_Exercise objective_
Exactly the lines from the one that holds "- zinc-blende GaSb" to the end of the data below: retype these and nothing else.

_The input_
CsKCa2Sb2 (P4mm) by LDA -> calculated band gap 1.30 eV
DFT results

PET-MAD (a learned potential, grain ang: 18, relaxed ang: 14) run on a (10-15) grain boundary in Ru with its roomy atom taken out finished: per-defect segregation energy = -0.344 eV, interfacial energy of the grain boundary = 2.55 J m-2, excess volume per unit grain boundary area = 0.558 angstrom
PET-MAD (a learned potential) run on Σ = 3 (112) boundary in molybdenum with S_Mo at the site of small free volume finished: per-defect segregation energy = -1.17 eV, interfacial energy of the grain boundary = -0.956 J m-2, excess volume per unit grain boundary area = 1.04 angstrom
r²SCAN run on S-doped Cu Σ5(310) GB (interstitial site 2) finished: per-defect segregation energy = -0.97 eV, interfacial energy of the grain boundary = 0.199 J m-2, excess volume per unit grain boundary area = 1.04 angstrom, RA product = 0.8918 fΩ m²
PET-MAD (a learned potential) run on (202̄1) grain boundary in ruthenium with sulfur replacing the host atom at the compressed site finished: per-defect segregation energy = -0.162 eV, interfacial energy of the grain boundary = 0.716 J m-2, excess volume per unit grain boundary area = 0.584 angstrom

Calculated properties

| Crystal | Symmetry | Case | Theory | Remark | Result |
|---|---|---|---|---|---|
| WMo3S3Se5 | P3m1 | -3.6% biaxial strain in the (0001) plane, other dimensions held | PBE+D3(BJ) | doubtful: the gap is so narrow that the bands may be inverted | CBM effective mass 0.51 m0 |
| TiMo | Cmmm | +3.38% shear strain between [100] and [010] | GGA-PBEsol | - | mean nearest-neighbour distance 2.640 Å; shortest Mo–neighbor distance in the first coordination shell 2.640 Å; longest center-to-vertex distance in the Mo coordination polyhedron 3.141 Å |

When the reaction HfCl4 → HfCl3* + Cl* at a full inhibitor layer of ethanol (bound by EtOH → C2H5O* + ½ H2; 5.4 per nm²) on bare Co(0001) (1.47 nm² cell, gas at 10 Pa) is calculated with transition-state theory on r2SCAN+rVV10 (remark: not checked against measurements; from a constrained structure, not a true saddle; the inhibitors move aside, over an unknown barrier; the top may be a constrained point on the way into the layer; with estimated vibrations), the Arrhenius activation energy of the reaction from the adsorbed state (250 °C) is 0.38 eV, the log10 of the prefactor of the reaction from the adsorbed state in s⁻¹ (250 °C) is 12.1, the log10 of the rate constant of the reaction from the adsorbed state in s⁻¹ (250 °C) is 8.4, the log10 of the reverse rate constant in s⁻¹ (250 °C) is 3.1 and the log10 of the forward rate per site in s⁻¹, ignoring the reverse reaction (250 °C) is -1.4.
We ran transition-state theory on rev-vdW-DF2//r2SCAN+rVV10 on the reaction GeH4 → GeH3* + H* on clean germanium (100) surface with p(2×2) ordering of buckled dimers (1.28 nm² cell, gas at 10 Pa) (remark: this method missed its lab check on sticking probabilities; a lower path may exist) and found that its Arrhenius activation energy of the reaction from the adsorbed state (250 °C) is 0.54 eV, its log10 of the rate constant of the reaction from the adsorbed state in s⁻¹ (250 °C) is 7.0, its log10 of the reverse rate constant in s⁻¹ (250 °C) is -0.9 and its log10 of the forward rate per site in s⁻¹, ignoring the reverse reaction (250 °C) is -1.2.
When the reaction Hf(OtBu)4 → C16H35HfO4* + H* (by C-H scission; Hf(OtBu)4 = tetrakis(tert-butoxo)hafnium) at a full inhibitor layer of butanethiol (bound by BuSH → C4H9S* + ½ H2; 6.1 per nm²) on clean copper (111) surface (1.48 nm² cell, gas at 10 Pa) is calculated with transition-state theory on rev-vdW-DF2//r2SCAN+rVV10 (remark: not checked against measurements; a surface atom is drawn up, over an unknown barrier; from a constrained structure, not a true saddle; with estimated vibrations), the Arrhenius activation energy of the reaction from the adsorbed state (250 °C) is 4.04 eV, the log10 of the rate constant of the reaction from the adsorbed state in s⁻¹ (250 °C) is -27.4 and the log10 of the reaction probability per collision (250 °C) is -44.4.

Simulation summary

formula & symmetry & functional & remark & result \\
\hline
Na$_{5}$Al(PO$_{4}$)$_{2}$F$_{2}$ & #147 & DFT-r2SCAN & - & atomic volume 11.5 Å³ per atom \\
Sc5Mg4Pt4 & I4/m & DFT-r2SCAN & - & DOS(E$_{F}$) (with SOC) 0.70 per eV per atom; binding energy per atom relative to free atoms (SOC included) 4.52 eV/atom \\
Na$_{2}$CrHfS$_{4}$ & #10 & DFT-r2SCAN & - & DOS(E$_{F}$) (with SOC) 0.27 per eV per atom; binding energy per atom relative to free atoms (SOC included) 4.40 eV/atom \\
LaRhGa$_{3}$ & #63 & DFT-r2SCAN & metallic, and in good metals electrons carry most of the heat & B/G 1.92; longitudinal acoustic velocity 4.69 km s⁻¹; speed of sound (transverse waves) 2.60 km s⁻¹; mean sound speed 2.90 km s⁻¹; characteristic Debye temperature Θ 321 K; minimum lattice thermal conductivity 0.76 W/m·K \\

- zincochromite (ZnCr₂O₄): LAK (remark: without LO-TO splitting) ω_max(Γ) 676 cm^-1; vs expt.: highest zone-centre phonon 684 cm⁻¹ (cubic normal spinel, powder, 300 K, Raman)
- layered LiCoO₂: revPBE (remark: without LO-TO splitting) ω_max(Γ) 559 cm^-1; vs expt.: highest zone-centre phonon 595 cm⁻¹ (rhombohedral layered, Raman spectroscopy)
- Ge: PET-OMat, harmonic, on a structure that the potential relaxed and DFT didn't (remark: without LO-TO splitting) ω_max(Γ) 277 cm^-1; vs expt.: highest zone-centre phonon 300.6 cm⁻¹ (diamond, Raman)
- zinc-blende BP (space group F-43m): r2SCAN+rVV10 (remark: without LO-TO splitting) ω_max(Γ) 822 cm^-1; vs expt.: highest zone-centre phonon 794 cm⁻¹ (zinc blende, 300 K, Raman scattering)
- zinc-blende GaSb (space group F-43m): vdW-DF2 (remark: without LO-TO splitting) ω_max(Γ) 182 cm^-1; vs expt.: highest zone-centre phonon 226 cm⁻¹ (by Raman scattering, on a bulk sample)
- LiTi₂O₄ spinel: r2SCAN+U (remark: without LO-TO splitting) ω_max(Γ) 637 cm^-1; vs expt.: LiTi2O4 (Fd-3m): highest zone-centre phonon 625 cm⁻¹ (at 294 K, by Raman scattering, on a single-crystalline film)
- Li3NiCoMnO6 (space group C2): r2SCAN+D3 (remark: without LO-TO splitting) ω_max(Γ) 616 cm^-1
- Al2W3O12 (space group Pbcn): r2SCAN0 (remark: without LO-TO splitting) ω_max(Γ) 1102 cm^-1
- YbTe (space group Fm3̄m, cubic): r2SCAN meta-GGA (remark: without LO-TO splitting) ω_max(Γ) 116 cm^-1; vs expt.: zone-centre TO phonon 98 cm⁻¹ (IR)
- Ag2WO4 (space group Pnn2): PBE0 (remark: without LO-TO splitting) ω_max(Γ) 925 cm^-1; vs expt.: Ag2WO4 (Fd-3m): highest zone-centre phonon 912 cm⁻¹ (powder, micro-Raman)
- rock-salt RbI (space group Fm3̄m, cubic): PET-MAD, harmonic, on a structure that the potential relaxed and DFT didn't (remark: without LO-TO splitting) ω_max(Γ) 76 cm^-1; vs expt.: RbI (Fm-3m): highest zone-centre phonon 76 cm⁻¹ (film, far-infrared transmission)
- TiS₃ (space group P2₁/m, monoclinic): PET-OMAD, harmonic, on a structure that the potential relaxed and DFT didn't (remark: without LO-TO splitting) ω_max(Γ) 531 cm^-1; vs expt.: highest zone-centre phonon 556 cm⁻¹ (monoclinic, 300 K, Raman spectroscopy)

_Finished exercise_
- zinc-blende GaSb (space group F-43m): vdW-DF2 (remark: without LO-TO splitting) ω_max(Γ) 182 cm^-1; vs expt.: highest zone-centre phonon 226 cm⁻¹ (by Raman scattering, on a bulk sample)
- LiTi₂O₄ spinel: r2SCAN+U (remark: without LO-TO splitting) ω_max(Γ) 637 cm^-1; vs expt.: LiTi2O4 (Fd-3m): highest zone-centre phonon 625 cm⁻¹ (at 294 K, by Raman scattering, on a single-crystalline film)
- Li3NiCoMnO6 (space group C2): r2SCAN+D3 (remark: without LO-TO splitting) ω_max(Γ) 616 cm^-1
- Al2W3O12 (space group Pbcn): r2SCAN0 (remark: without LO-TO splitting) ω_max(Γ) 1102 cm^-1
- YbTe (space group Fm3̄m, cubic): r2SCAN meta-GGA (remark: without LO-TO splitting) ω_max(Γ) 116 cm^-1; vs expt.: zone-centre TO phonon 98 cm⁻¹ (IR)
- Ag2WO4 (space group Pnn2): PBE0 (remark: without LO-TO splitting) ω_max(Γ) 925 cm^-1; vs expt.: Ag2WO4 (Fd-3m): highest zone-centre phonon 912 cm⁻¹ (powder, micro-Raman)
- rock-salt RbI (space group Fm3̄m, cubic): PET-MAD, harmonic, on a structure that the potential relaxed and DFT didn't (remark: without LO-TO splitting) ω_max(Γ) 76 cm^-1; vs expt.: RbI (Fm-3m): highest zone-centre phonon 76 cm⁻¹ (film, far-infrared transmission)
- TiS₃ (space group P2₁/m, monoclinic): PET-OMAD, harmonic, on a structure that the potential relaxed and DFT didn't (remark: without LO-TO splitting) ω_max(Γ) 531 cm^-1; vs expt.: highest zone-centre phonon 556 cm⁻¹ (monoclinic, 300 K, Raman spectroscopy)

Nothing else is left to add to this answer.